People That Matter: Ruth and Don Mowry

Some people dread high school reunions, particularly that post-25th era when we all turn visibly older and our bones creak something fierce. It's all too easy to ask "what did I ever have in common with these people?" In my case, I found plenty in common - Tom and Lori Cox were there, along with a universe of friends I still care about very deeply. Carol and I got gussied up right nice for this event:

People That Matter: Lori and Tom Cox

If I was to share the dozens of pictures and stories from 1975 classmates, you'd be bored silly and I'd overtask Blogger. Suffice it to say that no one went away sad, no fights were broken up, just a lot of hugs and silly stories. On Sunday, my nephew Alex and I went to the color tour at the Island Park, where a couple sang Cheryl Wheeler's "When Fall Comes to New England," with "Grand Ledge" substituted at the appropriate place:

Sunday night, former Surf City denizens Marilyn Basel and Sam Mills met us at Beggars Banquet for tales of present glories, "Burning Desires" and all, so much better than tales of past glories. Lee Upton and Rosa Maria Arenas were missed, but present in some fashion nonetheless:

People That Matter: Marilyn Basel and Sam Mills

(Did I mention, Marilyn followed us to Grand Ledge to spend a day wandering trails, visiting the Ledges Playhouse, and finding the necessary pince-nez so she could convince the world she was Amy Lowell, back for a second round? She certainly had me convinced.)

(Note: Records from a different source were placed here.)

KCsTe2O6F2 (Cmc2_1), Va_{F} by ML-HSE06 (remark: further charges may be stable) → transition level ε(+/0) measured from the VBM 2.58 eV
Ba4SbAsO (I4mm), Va_{O} by ML-DD-RSH-CAM (remark: further charges may be stable) → transition level ε(+/0) measured from the VBM 1.39 eV
Lu2BaO4 (Pnma), Ce_{Lu} by ML-r²SCAN with HSE06 band edges (remark: further charges may be stable) → transition level ε(+/0) measured from the VBM 3.16 eV
YN (Fm-3m), Y_{i} by ML-HSE06 (remark: further charges may be stable) → transition level ε(+/0) measured from the VBM 1.04 eV
GeS4 (P1), Zr on Ge's site by ML-HSE06 (remark: further charges may be stable) → transition level ε(+/0) measured from the VBM 0.21 eV
Ga3InP4 (P-43m), Ga_{i} by ML-r²SCAN with HSE06 band edges (remark: further charges may be stable) → transition level ε(+/0) measured from the VBM 2.05 eV
AlPO4 (P3121), Te on O's site by ML-r²SCAN with HSE06 band edges (remark: further charges may be stable) → transition level ε(+/0) measured from the VBM 2.11 eV
Ag4Rb2Se3 (C222_1), Rb_{i} by ML-HSE06 (remark: further charges may be stable) → transition level ε(+/0) measured from the VBM 0.98 eV
Na2AuSb (Cmcm), interstitial Au by ML-r²SCAN+rVV10 with HSE06 band edges (remark: further charges may be stable) → transition level ε(+/0) measured from the VBM 0.66 eV
Y2CaO4 (Pnma), F_{O} by ML-r²SCAN with HSE06 band edges (remark: further charges may be stable) → transition level ε(+/0) measured from the VBM 5.17 eV
Al2MgSiN4 (I-42m), As_{N} by ML-DD-RSH-CAM (remark: further charges may be stable) → transition level ε(+/0) measured from the VBM 1.81 eV
ScF3 (Cmcm), F_{i} by ML-r²SCAN with HSE06 band edges (remark: further charges may be stable) → transition level ε(+/0) measured from the VBM 1.12 eV
Be7SiN6 (Cmc2_1), Va_{N} by ML-DD-RSH-CAM (remark: further charges may be stable) → transition level ε(+/0) measured from the VBM 4.77 eV
PbSiS4 (I-4), Br_{S} by ML-r²SCAN with HSE06 band edges (remark: further charges may be stable) → transition level ε(+/0) measured from the VBM 1.62 eV
La2MoO6 (P-3), O on La's site by ML-r²SCAN with HSE06 band edges (remark: further charges may be stable) → transition level ε(+/0) measured from the VBM 1.51 eV
Hf3GeO8 (I-42m), Sc_{Hf} by ML-HSE06 (remark: further charges may be stable) → transition level ε(+/0) measured from the VBM 0.60 eV
monoclinic TiBa2O4, As_{O} by ML-HSE06 (remark: further charges may be stable) → transition level ε(+/0) measured from the VBM 2.92 eV
AuPS4 (P-1), Zr_{i} by ML-DD-RSH-CAM (remark: further charges may be stable) → transition level ε(+/0) measured from the VBM 1.44 eV
AgGaTeSe (Cc), Pr on Ag's site by ML-HSE06 (remark: further charges may be stable; 4f levels left out) → transition level ε(+/0) measured from the VBM 1.19 eV
HfOS (P6_3mc), Cl_{S} by ML-r²SCAN+rVV10 with HSE06 band edges (remark: further charges may be stable) → transition level ε(+/0) measured from the VBM 3.29 eV
AlInN2 (Pmc2_1), Sn_{In} by ML-r²SCAN with HSE06 band edges (remark: further charges may be stable) → transition level ε(+/0) measured from the VBM 2.48 eV
ScAsO4 (I41/amd), N on O's site by ML-r²SCAN with HSE06 band edges (remark: further charges may be stable) → transition level ε(+/0) measured from the VBM 1.75 eV
BeMgSe2 (I-42d), Se_{Mg} by ML-HSE06 (remark: further charges may be stable) → transition level ε(+/0) measured from the VBM 0.81 eV
CuRuO2 (R-3m), interstitial Ru by ML-HSE06 (remark: further charges may be stable) → transition level ε(+/0) measured from the VBM 0.88 eV
AgTmSe2 (P2_12_12_1), Pa_{Tm} by ML-HSE06 (remark: further charges may be stable; 4f levels left out) → transition level ε(+/0) measured from the VBM 0.96 eV
Y2CdO4 (P2_1/c), F_{O} by ML-HSE06 (remark: further charges may be stable) → transition level ε(+/0) measured from the VBM 4.00 eV
Ru4ThAs10P2 (P-1), Nb_{Th} by ML-HSE06 (remark: further charges may be stable) → transition level ε(+/0) measured from the VBM 0.29 eV
Ba2ZnO3 (C2/c), La on Ba's site by ML-r²SCAN with HSE06 band edges (remark: further charges may be stable) → transition level ε(+/0) measured from the VBM 4.18 eV
Ta2WO8 (C2/c), Ta_{W} by ML-HSE06 (remark: further charges may be stable) → transition level ε(+/0) measured from the VBM 0.70 eV
Mg36La2O39 (P-4m2), N_{La} by ML-r²SCAN with HSE06 band edges (remark: further charges may be stable) → transition level ε(+/0) measured from the VBM 1.36 eV
BaSb2O6 (P-31m), Rh_{O} by ML-r²SCAN with HSE06 band edges (remark: further charges may be stable) → transition level ε(+/0) measured from the VBM 2.61 eV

I had forgotten about the Popeye Rock, playing chicken on the train trestle (though Paul Baribeau should have kept that memory front and center), and what fun it was to hang out with the John Peakes - Richard Thomsen crew at Fitzgerald Park. Marilyn saw everything with new eyes, and shared special likes and dislikes with Carol at Lamb's Gate Antiques and Sweet Linda's.

The next stop on the way back involved an 18-hour stopover in Minneapolis. Andy Scheiber, a regular reader and singer at Jocundry's/Seed&Stamen/Invitation events, now heads the English Department at St. Thomas College in Minneapolis. Better yet, he's married to my high school English teacher, Mary Lou Sabin. They retain every passion they had when they lived in Lansing, and when they taught in China, which made dinner with Andy and Mary Lou so special.

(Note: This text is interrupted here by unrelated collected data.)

# Output of a DFT surrogate for known or invented materials

crystal & method & remark & result \\
\hline
Fm-3m KF(100) on R-3m KLaS2(0001) & ML-r²SCAN+rVV10 with HSE06 band edges & - & valence band offset of KF with respect to KLaS$_2$ -3.48 eV \\
P4$_1$2$_1$2 SiO$_2$(100)/Cmc2$_1$ Sr$_2$Nb$_2$O$_7$(010) interface & ML-r²SCAN+rVV10 with HSE06 band edges & - & valence band offset of SiO$_2$ with respect to Sr$_2$Nb$_2$O$_7$ -0.26 eV \\
Fm-3m SnTe(100) on Fm-3m K2SnCl6(100) & ML-r²SCAN+rVV10 with HSE06 band edges & - & valence band offset of SnTe with respect to K$_2$SnCl$_6$ 3.25 eV \\
I-43m Ca4Al6O13(100) on P-4m2 InGaSb2(001) [zincblende (100)] & ML-r²SCAN+rVV10 with HSE06 band edges & - & valence band offset of Ca$_4$Al$_6$O$_{13}$ with respect to InGaSb$_2$ -3.80 eV \\
P4/nmm NaMgAs(001)/P$\bar{3}$m1 Nd$_2$O$_3$(0001) interface & ML-r²SCAN+rVV10 with HSE06 band edges & 4f levels left out & valence band offset of NaMgAs with respect to Nd$_2$O$_3$ 2.70 eV \\
R3m InSe(0001) on P-4m2 InGaSb2(112) [zincblende (110)] & ML-r²SCAN+rVV10 with HSE06 band edges & - & valence band offset of InSe with respect to InGaSb$_2$ -1.11 eV \\
Fm$\bar{3}$m SrS(100)/R$\bar{3}$m RbLaSe$_2$(11$\bar{2}$0) interface & ML-r²SCAN+rVV10 with HSE06 band edges & - & valence band offset of SrS with respect to RbLaSe$_2$ -0.37 eV \\
F$\bar{4}$3m CdS(110)/I4$_1$/amd ZrSiO$_4$(100) interface & ML-r²SCAN+rVV10 with HSE06 band edges & - & valence band offset of CdS with respect to ZrSiO$_4$ 2.47 eV \\
F-43m CdTe(110) on P-4m2 Ga2AsP(001) [zincblende (100)] & ML-r²SCAN+rVV10 with HSE06 band edges & - & valence band offset of CdTe with respect to Ga$_2$AsP -0.37 eV \\
I$\bar{4}$2d AgInTe$_2$(001)/Pnma BaCu$_2$S$_2$(100) interface & ML-r²SCAN+rVV10 with HSE06 band edges & - & valence band offset of AgInTe$_2$ with respect to BaCu$_2$S$_2$ 0.31 eV \\
P6$_3$/mmc MoS$_2$(0001)/R$\bar{3}$c InF$_3$(10$\bar{1}$4) interface & ML-r²SCAN+rVV10 with HSE06 band edges & - & valence band offset of MoS$_2$ with respect to InF$_3$ 4.87 eV \\
Pca2$_1$ ZrO$_2$(100)/P4$_2$/mmc PtS(001) interface, lattice match 2 & ML-r²SCAN+rVV10 with HSE06 band edges & - & valence band offset of ZrO$_2$ with respect to PtS -2.33 eV \\
Fm$\bar{3}$m Na$_2$S(111)/Pn$\bar{3}$m SiC$_2$N$_4$(100) interface & ML-r²SCAN+rVV10 with HSE06 band edges & - & valence band offset of Na$_2$S with respect to SiC$_2$N$_4$ 1.06 eV \\
P3121 BeF2(10-11) on Pnma SrZrO3(001) & ML-r²SCAN+rVV10 with HSE06 band edges & - & valence band offset of BeF$_2$ with respect to SrZrO$_3$ -3.78 eV \\
Fm$\bar{3}$m SrF$_2$(111)/P6$_3$mc CdSe(11$\bar{2}$0) interface, lattice match 2 & ML-r²SCAN+rVV10 with HSE06 band edges & - & valence band offset of SrF$_2$ with respect to CdSe -3.93 eV \\
P6$_3$/mmc InGaO$_3$(0001)/Pnma Cd$_2$GeAs$_4$(100) interface & ML-r²SCAN+rVV10 with HSE06 band edges & - & valence band offset of InGaO$_3$ with respect to Cd$_2$GeAs$_4$ -3.15 eV \\
F$\bar{4}$3m ZnSe(110)/Pm$\bar{3}$m ScF$_3$(100) interface & ML-r²SCAN+rVV10 with HSE06 band edges & - & valence band offset of ZnSe with respect to ScF$_3$ 5.30 eV \\
R3m MoS$_2$(0001)/F$\bar{4}$3m BeS(110) interface & ML-r²SCAN+rVV10 with HSE06 band edges & - & valence band offset of MoS$_2$ with respect to BeS 1.47 eV \\
Pa$\bar{3}$ RuSe$_2$(100)/P6$_3$/mmc MoTe$_2$(0001) interface & ML-r²SCAN+rVV10 with HSE06 band edges & - & valence band offset of RuSe$_2$ with respect to MoTe$_2$ -0.49 eV \\
I4$_1$/amd ThSiO$_4$(100)/Pnma SnSe(100) interface & ML-r²SCAN+rVV10 with HSE06 band edges & - & valence band offset of ThSiO$_4$ with respect to SnSe -3.68 eV \\
F$\bar{4}$3m ZnSe(110)/Pnma TmCO$_3$(001) interface & ML-r²SCAN+rVV10 with HSE06 band edges & 4f levels left out & valence band offset of ZnSe with respect to TmCO$_3$ 1.50 eV \\
P$\bar{3}$m1 HfSe$_2$(0001)/Pnma Ca$_3$SiO(001) interface & ML-r²SCAN+rVV10 with HSE06 band edges & - & valence band offset of HfSe$_2$ with respect to Ca$_3$SiO -0.97 eV \\
Fm$\bar{3}$m BaTe(100)/I4/mmm Ca$_4$Bi$_2$O(001) interface & ML-r²SCAN+rVV10 with HSE06 band edges & - & valence band offset of BaTe with respect to Ca$_4$Bi$_2$O -1.52 eV \\
R$\bar{3}$m Cs$_2$O(0001)/Fm$\bar{3}$m SrF$_2$(110) interface, lattice match 2 & ML-r²SCAN+rVV10 with HSE06 band edges & - & valence band offset of Cs$_2$O with respect to SrF$_2$ 5.99 eV \\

People That Matter: Andy Scheiber and Mary Lou Sabin

Tuesday in Minneapolis concluded with the First Avenue stop of the reunited Guided by Voices, where I met poet and Iowa State University Librarian Extraordinaire Dan Coffey (oops, also new dad), and his friend Matt O'Neal, for a round of yo-hos for 21st-century bard Robert Pollard, chief kicker of his band of elves (that's Dan and Matt in the audience). Very brief sleep, and a flight home to Colorado Springs.

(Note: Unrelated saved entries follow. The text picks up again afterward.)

At the ML-r2SCAN with hybrid band edges level, amorphous Si0.7Ga0.3O1.85 on Si (remark: a learned potential made the glass; this method failed a lab check) shows a conduction-band offset ΔEc (Si0.7Ga0.3O1.85 relative to Si) of 1.7 eV.
According to ML-r2SCAN with hybrid band edges, the Fe0.8Al0.2O1.1/GaN insulator-semiconductor interface (remark: a learned potential made the glass; this method failed a lab check) has a conduction-band offset ΔEc (Fe0.8Al0.2O1.1 relative to GaN) of 1.2 eV.
At the ML-r2SCAN with hybrid band edges level, the Sc0.8Nb0.2O1.7/single-layer MoS2 insulator-semiconductor interface (remark: a learned potential made the glass; this method failed a lab check) shows a conduction-band offset ΔEc (Sc0.8Nb0.2O1.7 relative to MoS2) of 2.0 eV.
According to ML-r2SCAN with hybrid band edges, amorphous Zn2Al2O5 on 4H-SiC (remark: a learned potential made the glass; this method failed a lab check) has a conduction-band offset ΔEc (Zn2Al2O5 relative to 4H-SiC) of -0.5 eV.
At the ML-r2SCAN with hybrid band edges level, amorphous AlYO3 on Si (remark: a learned potential made the glass; this method failed a lab check) shows a conduction-band offset ΔEc (AlYO3 relative to Si) of 1.7 eV.
According to ML-r2SCAN with hybrid band edges, the Al0.7Nd0.3O1.5/single-layer MoTe2 insulator-semiconductor interface (remark: a learned potential made the glass; this method failed a lab check; 4f levels left out) has a conduction-band offset ΔEc (Al0.7Nd0.3O1.5 relative to MoTe2) of 2.2 eV.
According to ML-r2SCAN with hybrid band edges, the SrLaO3/4H-SiC insulator-semiconductor interface (remark: a learned potential made the glass; this method failed a lab check) has a conduction-band offset ΔEc (SrLaO3 relative to 4H-SiC) of -0.3 eV.
According to ML-r2SCAN with hybrid band edges, the Ge0.7Zr0.3O2/GaN insulator-semiconductor interface (remark: a learned potential made the glass; this method failed a lab check) has a conduction-band offset ΔEc (Ge0.7Zr0.3O2 relative to GaN) of 1.4 eV.
According to ML-r2SCAN with hybrid band edges, the Al0.7Hf0.3O1.65/4H-SiC insulator-semiconductor interface (remark: a learned potential made the glass; this method failed a lab check) has a conduction-band offset ΔEc (Al0.7Hf0.3O1.65 relative to 4H-SiC) of 1.1 eV.
According to ML-r2SCAN with hybrid band edges, the Al0.6Si0.4O0.38N0.88/4H-SiC insulator-semiconductor interface (remark: a learned potential made the glass; this method failed a lab check) has a conduction-band offset ΔEc (Al0.6Si0.4O0.38N0.88 relative to 4H-SiC) of 1.0 eV.
At the ML-r2SCAN with hybrid band edges level, the Al0.5Dy0.5O1.09N0.27/single-layer MoTe2 insulator-semiconductor interface (remark: a learned potential made the glass; this method failed a lab check; 4f levels left out) shows a conduction-band offset ΔEc (Al0.5Dy0.5O1.09N0.27 relative to MoTe2) of 2.2 eV.
According to ML-r2SCAN with hybrid band edges, the Sc0.7Si0.3O1.65/single-layer WS2 insulator-semiconductor interface (remark: a learned potential made the glass; this method failed a lab check) has a conduction-band offset ΔEc (Sc0.7Si0.3O1.65 relative to WS2) of 2.3 eV.
At the ML-r2SCAN with hybrid band edges level, the Y0.8Sr0.2O1.4/4H-SiC insulator-semiconductor interface (remark: a learned potential made the glass; this method failed a lab check) shows a conduction-band offset ΔEc (Y0.8Sr0.2O1.4 relative to 4H-SiC) of -0.2 eV.
According to ML-r2SCAN with hybrid band edges, the Nb0.5Y0.5O1.71N0.19/4H-SiC insulator-semiconductor interface (remark: a learned potential made the glass; this method failed a lab check) has a conduction-band offset ΔEc (Nb0.5Y0.5O1.71N0.19 relative to 4H-SiC) of -0.5 eV.
At the ML-r2SCAN with hybrid band edges level, amorphous La0.6Zr0.4O1.46N0.16 on InAs (remark: a learned potential made the glass; this method failed a lab check) shows a conduction-band offset ΔEc (La0.6Zr0.4O1.46N0.16 relative to InAs) of 3.0 eV.
At the ML-r2SCAN with hybrid band edges level, the La0.7Si0.3O0.66N0.66/SiGe3 insulator-semiconductor interface (remark: a learned potential made the glass; this method failed a lab check) shows a conduction-band offset ΔEc (La0.7Si0.3O0.66N0.66 relative to SiGe3) of 1.7 eV.
According to ML-r2SCAN with hybrid band edges, the Ga0.7Nb0.3O1.8/Ge insulator-semiconductor interface (remark: a learned potential made the glass; this method failed a lab check) has a conduction-band offset ΔEc (Ga0.7Nb0.3O1.8 relative to Ge) of 1.3 eV.
According to ML-r2SCAN with hybrid band edges, the Mg0.7Si0.3O1.3/4H-SiC insulator-semiconductor interface (remark: a learned potential made the glass; this method failed a lab check) has a conduction-band offset ΔEc (Mg0.7Si0.3O1.3 relative to 4H-SiC) of 1.1 eV.
At the ML-r2SCAN with hybrid band edges level, the Ta0.8Zr0.2O2.4/GaN insulator-semiconductor interface (remark: a learned potential made the glass; this method failed a lab check) shows a conduction-band offset ΔEc (Ta0.8Zr0.2O2.4 relative to GaN) of 1.3 eV.
At the ML-r2SCAN with hybrid band edges, after melting in r2SCAN level, the HfO2/Ge insulator-semiconductor interface (remark: this method failed a lab check) shows a conduction-band offset ΔEc (HfO2 relative to Ge) of 2.7 eV.
According to ML-r2SCAN with hybrid band edges, the Ti0.9Hf0.1O2/GaN insulator-semiconductor interface (remark: a learned potential made the glass; this method failed a lab check) has a conduction-band offset ΔEc (Ti0.9Hf0.1O2 relative to GaN) of 0.7 eV.
At the ML-r2SCAN with hybrid band edges level, the TmO1.71Sn0.19/3C-SiC insulator-semiconductor interface (remark: a learned potential made the glass; this method failed a lab check; 4f levels left out) shows a conduction-band offset ΔEc (Tm1O1.71Sn0.19 relative to 3C-SiC) of 1.9 eV.
At the ML-r2SCAN with hybrid band edges level, amorphous Zr0.9Lu0.1O1.95 on monolayer MoSe2 (remark: a learned potential made the glass; this method failed a lab check) shows a conduction-band offset ΔEc (Zr0.9Lu0.1O1.95 relative to MoSe2) of 1.6 eV.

(But wait, there's more! - There's always more.) I got a day's rest, then it was time to drive to Omaha, where I was slated to speak at a peace conference with Mike Moore, former editor of Bulletin of the Atomic Scientists. Tim Rinne fed us beers and Greek food before the Saturday conference, where the surprise was seeing Conor Oberst and Saddle Creek Records win the Peacemaker of the Year Award, and getting to meet Conor's parents, as their son was on tour yet again. But the biggest surprise awaited us at the place I was staying, good friend Frances Mendenhall's house, where her post-conference garden party turned into an engagement announcement with Alan V. (wish I could spell his last name).

People That Matter - Alan and Frances in their
Omaha-sustainable home.

The point here is not to assemble an exhaustive travelogue of my October vacation, but to gather a great big circle of the remarkable friends I've made over 30 years or so. This could have been an opportunity for final goodbyes in the event of an unexpected mid-season cancellation - it has already been a life more abundant than I could have dreamed - but I have a feeling this was merely a hello, to bring everyone close for another three or four decades to come, and to remember daily how much I love the folks that matter.

If you're feeling disheartened and exhausted with the invective and negativity around you, remember that these people don't matter. You matter. And this song is about you. And there are many verses left to sing.